What do you see when you picture the word conflict? A boxing match? A time bomb ready to explode?

Religious tradition has taught us that conflict is a dirty word and that couples who get into conflict must not be "spiritual enough."

This is NOT true! Conflict is a normal part of any marriage-the inevitable result of two different personalities put together.

To Fight Or Not to Fight
People respond to conflict in one of two ways:
  1. Fight
  2. Take flight (or avoid conflict)
Many Christian couples avoid conflict, because they think that all conflict leads to strife. NO! Avoiding conflict will lead to strife. You can only avoid conflict for so long until you eventually one day explode!

Fighting Right
So, how can you "fight right" in your marriage?
  1. Discover your "fighting style."
    When you fight, do you usually cry, yell, slam doors, give the silent treatment, get revenge, change the subject, etc...?
  2. Attack the problem, NOT the person.
    Distinguish between your spouse and the problem he/she is causing. Your spouse is not the problem; what he/she is doing is the problem.For example, if my husband is leaving messes around the house, the messes are the problem, not him.
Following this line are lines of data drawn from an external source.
{"compound": "a-HfSiO4–crystalline Si3ZrC4 interface", "method": "ML-r2SCAN", "remark": "a learned potential made the glass; this method failed a lab check", "effective work function [eV]": 4.20}
{"compound": "P4/mmm PdHg(110) on Pmn21 Ag3PS4(010)", "method": "ML-r2SCAN+rVV10 with HSE06 band edges", "remark": "this method failed a lab check", "electron barrier [eV]": 1.17}
{"compound": "Si3O4", "space_group": "P42/mbc", "system": "N on O's site", "method": "ML-HSE06", "remark": "further charges may be stable", "transition level above valence band (0/-1) [eV]": 1.10}
{"compound": "trigonal Sn5As6(0001) surface", "space_group": "P-3m1, #164", "method": "ML-r2SCAN+D4", "work function [eV]": 4.91}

formula; symmetry; system; method; remark; result
film of ScPt3 on gallium antimonide (001); -; -; ML-r²SCAN with HSE06 band edges; this method failed a lab check; φBn 0.39 eV
La5Si2Te2; Cmce; neutral Te vacancy, Te-rich; ML-r²SCAN+rVV10; -; E_form 4.49 eV
GaPb; P6_3/mmc, no. 194; (10-10) slab; ML-r2SCAN; -; surface formation energy 0.40 J/m2
PtW on amorphous ZrO2; -; -; ML-r2SCAN; "a learned potential made the glass; this method failed a lab check"; gate electrode EWF 4.42 eV
GdCu3O4; Pm-3n, no. 223; (100) slab; ML-r2SCAN; -; WF 3.53 eV
CdZn2O3; Cc, no. 9; -; ML-r²SCAN+rVV10; -; r2SCAN-BTE orientationally averaged lattice thermal conductivity at 300 K in the isotopically pure limit 10.1 W m⁻¹ K⁻¹
C6H8NNaO5; Ima2, no. 46; (010) slab, from the bulk band edges; ML-HSE06; -; ionization potential (IP) 6.40 eV
ordered Sr0.5Ca0.5Pt5; Pmmm, no. 47; -; ML-r2SCAN; -; formation enthalpy -0.60 eV/atom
ZrMnFe in No. 6 by ML-r²SCAN -> plasma frequency 2.26 eV
CaGaBH8 in No. 129 by ML-r²SCAN -> bulk modulus 25.0 GPa
CeFe2Sn2(100) slab in No. 129 by ML-r²SCAN -> work function 4.01 eV
YRuSeO6 in P-31c by ML-HSE06 -> electronic permittivity 4.86
La2ZrSe5 in No. 62 by ML-r²SCAN -> mean electron mass 0.89 m_e
BaHf4O9 in No. 150, neutral vacant O site, O-rich regime by ML-r²SCAN -> defect formation energy 6.47 eV
crystalline NbTiN2/a-ZrO2, with 4.5 O/nm² at the interface by ML-r²SCAN (remark: a learned potential made the glass) -> unrelaxed work of separation 4.70 J/m²
In0.4375Ga0.5625As0.625P0.375/In0.1875Al0.375Ga0.4375As heterojunction (substrate: GaAs(001)) by ML-HSE06 with spin–orbit coupling (remark: this method failed a lab check) -> electron barrier from the first layer into the second 0.33 eV
YCuSe2 in No. 12, T/K = 300 by ML-r²SCAN -> isotopically pure lattice thermal conductivity 2.45 W/(m K)
C9H14F5PSe in P-1 by ML-r²SCAN+rVV10 -> mean electron mass 5.2 m_e
amorphous Sn–Si–W–Zn–O (17.3 at.% Sn, 6.3 at.% Si, 5 at.% W, 4.7 at.% Zn and 66.8 at.% O) by ML-r²SCAN+rVV10 (remark: a learned potential made the glass) -> density 5.67 g/cm³
GaP (100) with a MnSi overlayer by ML-r²SCAN -> interface energy 2.08 J/m²
amorphous Zr–Ba–O–N (29.6 at.% Zr, 7.9 at.% Ba, 53.1 at.% O and 9.4 at.% N) by ML-r²SCAN+rVV10 (remark: a learned potential made the glass) -> formation energy -3.28 eV/atom
Mn5SeS4 in C2/m, Zr on Mn's site, in the growth that favours it most by ML-r²SCAN with HSE06 band edges (remark: further charges may be stable) -> formation energy with Fermi level in mid gap 0.85 eV
Ti4MnBN2 in No. 121 by ML-r²SCAN -> phonon-limited resistivity at 300 K 52 μΩ cm
PtMoO4 in No. 14, interstitial O by ML-r²SCAN with HSE06 band edges (remark: further charges may be stable) -> transition level above valence band (0/-1) 0.99 eV
La0.5Bi0.5ScO3/PbSn0.25Ti0.75O3 on Ba0.5Sr0.5TiO3(001) by an ML model of a dielectric-dependent hybrid with spin–orbit coupling (remark: this method failed a lab check) -> hole barrier from the first layer into the second -0.02 eV
Sn2SiSb in No. 166 by ML-HSE06 -> predicted band gap 0.00 eV
V2W15In2 in P4/mmm by ML-r²SCAN -> predicted band gap 0.00 eV
Sr0.5Ba0.5ZrO3/KNb0.25Ta0.75O3 heterojunction (substrate: Ba0.5Pb0.5ZrO3(001)) by an ML model of a dielectric-dependent hybrid with spin–orbit coupling (remark: this method failed a lab check) -> hole barrier from the first layer into the second -0.55 eV
CaMn2Ge2(103) slab in No. 139 by an ML model of the study of adsorption in HSE06 (starting from r²SCAN+rVV10's structures) -> adsorption energy of S by HSE06 -1.38 eV
Ba4Sr8ReOs3O32 in No. 19 by ML-r²SCAN -> mean lattice thermal conductivity with one isotope of each element at 300 K by the Boltzmann equation in r2SCAN 1.13 W/(m K)
In4Ga2Bi(001) slab in No. 65 by ML-r²SCAN -> work function 4.08 eV
Ir (100) (Fm-3m) contact to MgSe (100) (Fm-3m) by ML-r²SCAN+rVV10 with HSE06 band edges (remark: this method failed a lab check) -> electron barrier 0.31 eV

Estimates, from a fitted model

For each compound: ML-estimated thermal conductivity [W/m·K]; ML-estimated volume per atom [Å³]
LuBr3, 1.48 33.2
CoSb2.97Bi0.03, 8.6 23.3
CsK5Te3, 1.29 46.4
PScSe4, 2.56 25.1
ZnSnP1.88As0.12, 5.4 22.7
Cs4Na2CrIn2Cl15, 0.55 29.1
Ho1.98Cu0.02O3, 8.2 14.76
RbLiH2C2O4, 1.38 12.45
KSbTe2, 0.80 35.5
K5LaZr2IrO10, 1.63 15.90
La1.34Bi0.66S3, 0.87 24.3
Hf2Ni2Sn0.9Ga0.1, 13.6 16.69
Dy6PbW6S22, 1.97 21.0
ScRuAs, 12.5 16.21
TaAl3NiO8, 3.85 9.65
Al0.69B0.31N, 20.3 9.30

crystal  space group  system  method  remark  result
AgGaO2  #166  point defect V_Ag, in the growth that favours it most  ML-r2SCAN with HSE06 band edges  further charges may be stable  formation energy with Fermi level in mid gap 1.05 eV
ordered CdTe0.25Se0.75  #25  point defect Pm_Cd  ML-r2SCAN+rVV10 with HSE06 band edges  further charges may be stable; 4f levels left out  transition level above valence band (+1/0) 1.24 eV
KAgTe (001)  #129  -  ML-r2SCAN  -  ionization energy 2.63 eV
amorphous SiO2/HfO2 gate stack with 75% Sr–25% U oxide dipole layer  -  -  ML-r2SCAN  a learned potential made the glass; this method failed a lab check; the HfO2 is largely crystalline  threshold shift -0.749 V
Zr6Si5C4N6  Immm  (010) surface  ML-r2SCAN  -  surface energy 1.51 J/m2
Sc24NiP7Th32  P1  -  ML-r2SCAN+rVV10  -  bulk modulus 67 GPa
BiHfS  #12  -  ML-r2SCAN+rVV10  -  plasma frequency 4.30 eV
Ca2NiMoO6 (010)  #14  -  an ML model of the study of adsorption in HSE06 (starting from r2SCAN's structures)  -  adsorption energy of H by HSE06 -0.68 eV
Ag  #194  dilute Sn solute  ML-r2SCAN  -  heat of solution from its element 0.04 eV
monolayer SnS2 on HfTe2  -  -  ML-r2SCAN+rVV10 with HSE06 band edges  this method failed a lab check  electron barrier 0.26 eV
amorphous Sn0.51In0.24Ge0.25O1.88  -  -  ML-r2SCAN+rVV10  a learned potential made the glass  formation energy -1.74 eV/atom
Ta2O5  #5  -  ML-r2SCAN  -  hole mass 2.34 m_e
InP(110)/Ni3Ge interface  -  -  ML-r2SCAN  -  interface energy 0.82 J/m²
junction between In0.25Al0.75As0.375Sb0.625 and AlSb grown on InP(001)  -  -  ML-HSE06 + SOC  this method failed a lab check  hole barrier from the first layer into the second -0.13 eV
La2Co3ZnGe4  #115  -  ML-r2SCAN  -  shear modulus 57 GPa
Re(0001)/Sb2O3(100) (valentinite type) stack  -  -  ML-r2SCAN+rVV10 with HSE06 band edges  -  electron barrier 1.18 eV
junction between In0.125Al0.1875Ga0.6875As and In0.4375Ga0.5625As0.75Sb0.25 grown on GaAs(001)  -  -  ML-HSE06 + SOC  this method failed a lab check  hole barrier from the first layer into the second -0.60 eV
CsRbTiF6  #148  -  ML-r2SCAN  -  shear modulus 8.5 GPa
Na2Te(111) (Fm-3m)/CdSe(10-10) (P63mc) junction  -  -  ML-r2SCAN+rVV10 with HSE06 band edges  -  valence offset (film less substrate) -0.04 eV
ordered Sn0.75Ge0.25O2  #71  point defect H_i  an ML model of the study of a defect (r2SCAN, against HSE06's band edges)  further charges may be stable  defect's formation energy in mid-gap, under the growth that favours it -0.49 eV
NaCo4Si2  P4/nmm  (111) surface  ML-RPBE  -  adsorption energy of H by RPBE -0.52 eV
chalcopyrite-ordered In0.5Ga0.5As  -  point defect P_In  ML-r2SCAN+rVV10 with HSE06 band edges  further charges may be stable  transition level above valence band (0/-1) 1.25 eV
LiFe14C4TcO20 (001)  #11  -  an ML model of the study of adsorption in HSE06 (starting from r2SCAN's structures)  -  adsorption energy of CO by HSE06 -0.88 eV
CsMgP  P4/nmm  -  ML-r2SCAN+rVV10  -  mean electron effective mass 0.35 m_e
A fitted model's guesses for materials that may not exist:

ML-r2SCAN and r2SCAN+rVV10 gives triclinic niobium trisulfide (NbS₃) (P1̄) a highest polar longitudinal frequency of 549 cm-1.
ML-r2SCAN predicts that tetragonal HfCo₄Al₈ intermetallic (I4/mmm) has a daylight through a 10 nm film of 32.7 %.
ML-r2SCAN+rVV10 shifted to the HSE06 gap predicts that orthorhombic Ge₁₂H₁₂EuNaO₁₂ (C222₁) has a refractive index at 589 nm of 1.95.
ML-r2SCAN+rVV10 gives a film of Ir(111) on HfSi₂(101) (remark: this method failed a lab check) a contact angle of 60 degrees.
ML-HSE06 predicts that orthorhombic rubidium thallium cadmium selenide RbTlCdSe₃ (Cmcm) has a predicted least direct gap of 1.17 eV.
ML-r2SCAN shifted to the HSE06 gap gives monoclinic tin(IV) selenite (Sn(SeO₃)₂) (P2₁/c) an onset of direct absorption at 10 per μm of 5.62 eV.
ML-r2SCAN gives SrEuNbH4 (P213) an elastic constant (C44) of 29.9 GPa.
ML-r2SCAN predicts that orthorhombic Nb₄RuSn intermetallic (Cmmm) has a hydrostatic bulk modulus of 188 GPa.
ML-r2SCAN+rVV10 predicts that In4SnTe3 (I4/mcm) has an interband ε2 (5 eV) of 4.13.
ML-r2SCAN + SOC predicts that tetragonal Ag₂PoI₄ (I4/m) has a valence spin splitting coefficient α of 0.0000 eV Å.
ML-r2SCAN gives Ta2BeNb4Au (Pmn21) a net moment of 0.000 μB per atom.
ML-r2SCAN+rVV10 shifted to the HSE06 gap gives orthorhombic Sr₂InSbS₅ (Cmc2₁) a birefringence at long wavelengths of 0.165.
ML-r2SCAN+rVV10 predicts that a Ru₂Si(001)/RuAl(111) stack has a contact potential of 0.16 eV.
ML-r2SCAN predicts that triclinic radium samarium sulfide RaSm₂S₄ (P1̄) has a Poisson ratio of 0.280.
ML-r2SCAN gives monoclinic strontium titanium beryllium oxide Sr₇Ti₈BeO₂₄ (C2/m) an elastic constant (C66) of 113.3 GPa.
ML-r2SCAN+rVV10 predicts that amorphous Si80In20 oxide (remark: a learned potential made the glass) has a mean bond length of 1.742 Å.
ML-r2SCAN+U gives triclinic TmLu₇Ti₄Ni₄O₂₄ (P1̄) (remark: 4f levels left out) a gap slope with pressure of -12 meV/GPa.
ML-r2SCAN predicts that Ca4MgAu (F-43m) has a net moment of 0.006 μB per atom.
ML-HSE06 + SOC predicts that ZnO/Ga₀.₃₁₂₅Al₀.₆₈₇₅N on a (0001) AlN substrate has a predicted first layer's gap of 2.37 eV.
ML-r2SCAN+rVV10 shifted to the HSE06 gap predicts that monoclinic strontium selenide SrSe₂ (P2/c) has a birefringence at long wavelengths of 1.11.
ML-r2SCAN+U gives monoclinic SH₅VSe₂O₇ (P2₁/m) a distance to the next valence band of its spin of 0.009 eV.
ML-r2SCAN + SOC predicts that orthorhombic Tl₂Ag₂SiTe₄ (Fmm2) has a valence spin splitting coefficient α of 0.2718 eV Å.
ML-r2SCAN+rVV10 predicts that monoclinic Cd₃AsBr₃ (Pm) has a distance to the next valence band of 0.328 eV.
ML-r2SCAN gives orthorhombic actinium molybdenum oxide AcMoO (Cmcm) a cohesive energy of 5.89 eV/atom.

    By attacking each other, neither of you will win. By attacking the problem as a team, both of you will win! Don't compete - collaborate!
  3. Decide together how you can solve the problem.
  4. Avoid these destructive behaviors:
    • Accusing
    • Getting defensive
    • Attacking/calling names
    • Passive-aggressive
    • Silent treatment
    • Physical violence
    • Saying "always" and "never"
Remember that conflict is not bad - unresolved conflict is!